The characters at the centre of the game are equally bland and fall into a familiar set of tropes. Galahad is the gruff, self-sacrificing hero, risking it all to do what’s right. Lady Ingraine, Galahad’s token love interest, is stubborn to a fault and is blinded by her duty to the Order. Marquis de Lafayette, meanwhile, serves as comic relief as the stereotypically lecherous Frenchman, although the developers are sensible enough to realise that the joke wears think early on.

Then there’s the matter of the game’s length. A week or so before release, news broke in the games press that The Order: 1886 could be completed in about five hours. While this is perhaps stretching things a little, it’s not all that much of an exaggeration. This reviewer clocked the game on medium difficulty in around seven hours. On the easiest difficulty level and ignoring the various collectables, it could easily be finished in under six.

A short running time alone shouldn’t be sufficient reason to give a game a critical mauling but The Order: 1886 hardly does enough to justify the £50 asking price. Those six to seven hours of content are all you get for your money; there’s no multiplayer mode and replay value is negligible. To add insult to injury the game feels padded out as it is, with at least half a dozen of the game’s sixteen chapters being little more than extended cutscenes, devoid of interactivity.

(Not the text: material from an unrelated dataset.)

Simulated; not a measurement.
{"formula": "Sr2Ni4SbAs3", "space_group": "P-4m2", "property": "relaxed structure and formation energy", "method": {"name": "r²SCAN", "program": "dft", "known_error": "On compounds other than oxides and halides in our tests, it missed measured formation enthalpies by 0.06 eV per atom and volumes by 1.6% on average. Its competing phases and elements may have used any of our builds. Put on one zero, their energies agreed within 0.13 meV per atom in nine of ten, but about one magnetic run in fifty ended in another state."}, "notes": ["A learned potential took the relaxation's first steps, and DFT finished it. No distortion of lower symmetry was looked for, except any that an order of spins or orbitals brings, so the crystal may be unstable against one.", "The values with spin–orbit coupling rest on a further run, with no atom moved. All the others leave it out.", "The hull is built from a list of measured and predicted phases of these elements, in the same method. Most of those were relaxed by a learned potential and then loosely by DFT, which in a few left the potential's cell as it was.", "In our tests the cohesive energies of 22 transition metals missed by 0.4 eV per atom on average, and a compound carries its elements' errors in proportion.", "The states at the Fermi level are averaged over about 0.1 eV.", "A label such as Ni1 counts that element's sites, in the structure's order.", "Our list of phases has no other structure of this formula, so none was compared."], "values": {"formation_energy_eV_per_atom": -0.634, "energy_above_hull_meV_per_atom": 69, "cohesive_energy_eV_per_atom": 3.97, "band_gap_eV": 0.0, "states_at_fermi_level_per_eV_per_atom": 0.61, "unenhanced_sommerfeld_coefficient_mJ_per_K2_per_mol_of_atoms": 1.43, "density_g_per_cm3": 6.96, "volume_Å3_per_atom": 18.04, "magnetic_order": "none", "formation_energy_with_spin_orbit_eV_per_atom": -0.633, "band_gap_with_spin_orbit_eV": 0.0, "states_at_fermi_level_with_spin_orbit_per_eV_per_atom": 0.61, "dimensions_of_bonding": 3, "is_polar": false, "nearest_neighbours_Å": {"Ni–As": 2.43, "Ni–Sb": 2.5, "Sr–Ni": 3.17}, "neighbours": {"Sr": "8 Ni (4 at 3.17 and 4 at 3.29 Å), 6 As (4 at 3.24 and 2 at 3.34 Å) and 2 Sb at 3.34 Å [1 more As at 3.53 Å]", "Ni1 and Ni2": "4 As at 2.45 Å, 4 Ni at 3.03 Å and 4 Sr at 3.17 Å [NiAs₄ tetrahedron, angles 104 to 122°]", "Ni3": "3 As (1 at 2.43 and 2 at 2.50 Å), 2 Sb at 2.50 Å and 4 Sr at 3.29 Å", "Sb": "4 Ni at 2.50 Å, 4 As at 3.03 Å and 4 Sr at 3.34 Å", "As1": "4 Ni at 2.50 Å, 4 Sb at 3.03 Å and 4 Sr at 3.34 Å", "As2": "5 Ni (1 at 2.43 and 4 at 2.45 Å) and 4 Sr at 3.24 Å"}, "lowest_mixture_of_other_formulas": [{"formula": "SrNi2As2", "space_group": "I4/mmm", "share_of_atoms": 0.5, "formation_energy_eV_per_atom": -0.729, "structure_is_from": "the Materials Project"}, {"formula": "SrNi5As3", "space_group": "Cmcm", "share_of_atoms": 0.3, "formation_energy_eV_per_atom": -0.551, "structure_is_from": "the Materials Project"}, {"formula": "SrSb", "space_group": "P-62m", "share_of_atoms": 0.133, "formation_energy_eV_per_atom": -1.17, "structure_is_by_analogy": true}, {"formula": "NiSb", "space_group": "P6_3/mmc", "share_of_atoms": 0.067, "formation_energy_eV_per_atom": -0.255, "structure_is_from": "the Materials Project"}], "energy_above_that_mixture_meV_per_atom": 69}, "structure": {"cell": {"a": 4.289, "c": 9.808}, "sites": [["Sr", "2g", 0, 0.5, 0.2383], ["Ni", "1a", 0, 0, 0], ["Ni", "1b", 0.5, 0.5, 0], ["Ni", "2g", 0, 0.5, 0.6312], ["Sb", "1c", 0.5, 0.5, 0.5], ["As", "1d", 0, 0, 0.5], ["As", "2g", 0, 0.5, 0.8786]], "relaxed_in": "r²SCAN", "before_relaxation": {"source": "a calculated one from the Alexandria database", "space_group": "P-4m2", "cell": {"a": 4.32, "c": 9.901}, "sites": [["Sr", "2g", 0, 0.5, 0.2378], ["Ni", "1a", 0, 0, 0], ["Ni", "1b", 0.5, 0.5, 0], ["Ni", "2g", 0, 0.5, 0.6327], ["Sb", "1c", 0.5, 0.5, 0.5], ["As", "1d", 0, 0, 0.5], ["As", "2g", 0, 0.5, 0.878]]}}, "notes_on_the_results": {"notes": ["Through its 6 As, Sr shares faces with 2 Sr, edges with 2 Sr, 9 Ni and 2 Sb, and corners with 8 Sr (Sr–As–Sr 126 to 139°), 10 Ni and 4 Sb. Through their 4 As, Ni1 and Ni2 each share edges with 4 Sr and 4 Ni, and corners with 8 Sr and 8 Ni (Ni–As–Ni 119 to 122°). Through its 3 As, Ni3 shares edges with 5 Sr and 2 Sb, and corners with 2 Sr, 10 Ni (Ni–As–Ni 105 to 119°) and 4 Sb. Through its 4 As, Sb shares edges with 4 Sr, 4 Ni and 4 Sb, and corners with 8 Sr, 8 Ni and 4 Sb (Sb–As–Sb 180°).", "The formation energy is relative to fcc Sr (ferromagnetic in r²SCAN, unlike the real metal; the moments lower that metal by about 8 meV per Sr atom), ferromagnetic fcc Ni, rhombohedral Sb and black As (not its usual form).", "No lower state came from starting with parallel or opposed spins."]}, "run_times": {"relaxation_and_ground_state": ["The learned potential PET-OMat, first guess at the structure, which DFT may not use (10 atoms): 11 s on 4 vCPUs (AMD EPYC).", "r²SCAN single point, 9 runs (10 atoms): from 12 s (256 k-points, light settings) to 29 s (192 k-points, spin-polarised, light settings) on 4 vCPUs, summing to 3.0 min.", "r²SCAN single point, 3 runs (20 atoms, spin-polarised, light settings): from 25 s (96 k-points) to 63 s (98 k-points) on 16 vCPUs, summing to 2.0 min.", "r²SCAN relaxation (10 atoms, 216 k-points, 6 steps): 31 s on 4 vCPUs (Intel Xeon).", "r²SCAN single point with band energies (10 atoms, 256 k-points, bands at 126 k-points): 18 s on 16 vCPUs (Intel Xeon).", "r²SCAN single point with density of states (10 atoms, 147 k-points, 1,176-point k-mesh for the density of states): 27 s on 4 vCPUs (AMD EPYC).", "r²SCAN+SOC single point with density of states (10 atoms, 147 k-points, 1,176-point k-mesh for the density of states): 26 s on 16 vCPUs (AMD EPYC).", "Together these used 60 vCPU-minutes."]}}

There’s nothing fundamentally wrong with The Order: 1886. It’s a stunningly pretty game, it’s mechanically sound and, unlike some of last year’s big hitters, it’s technically robust and bug free. The trouble is that it lacks any real identity or imagination of its own, instead falling back on a decade of accumulated third-person shooter cliches. The Order: 1886 feels like a game that has been designed by committee; it ticks all the right boxes but ultimately just isn’t that satisfying to play. While there’s some fun to be had, it’s simply not enough to recommend the game at full price.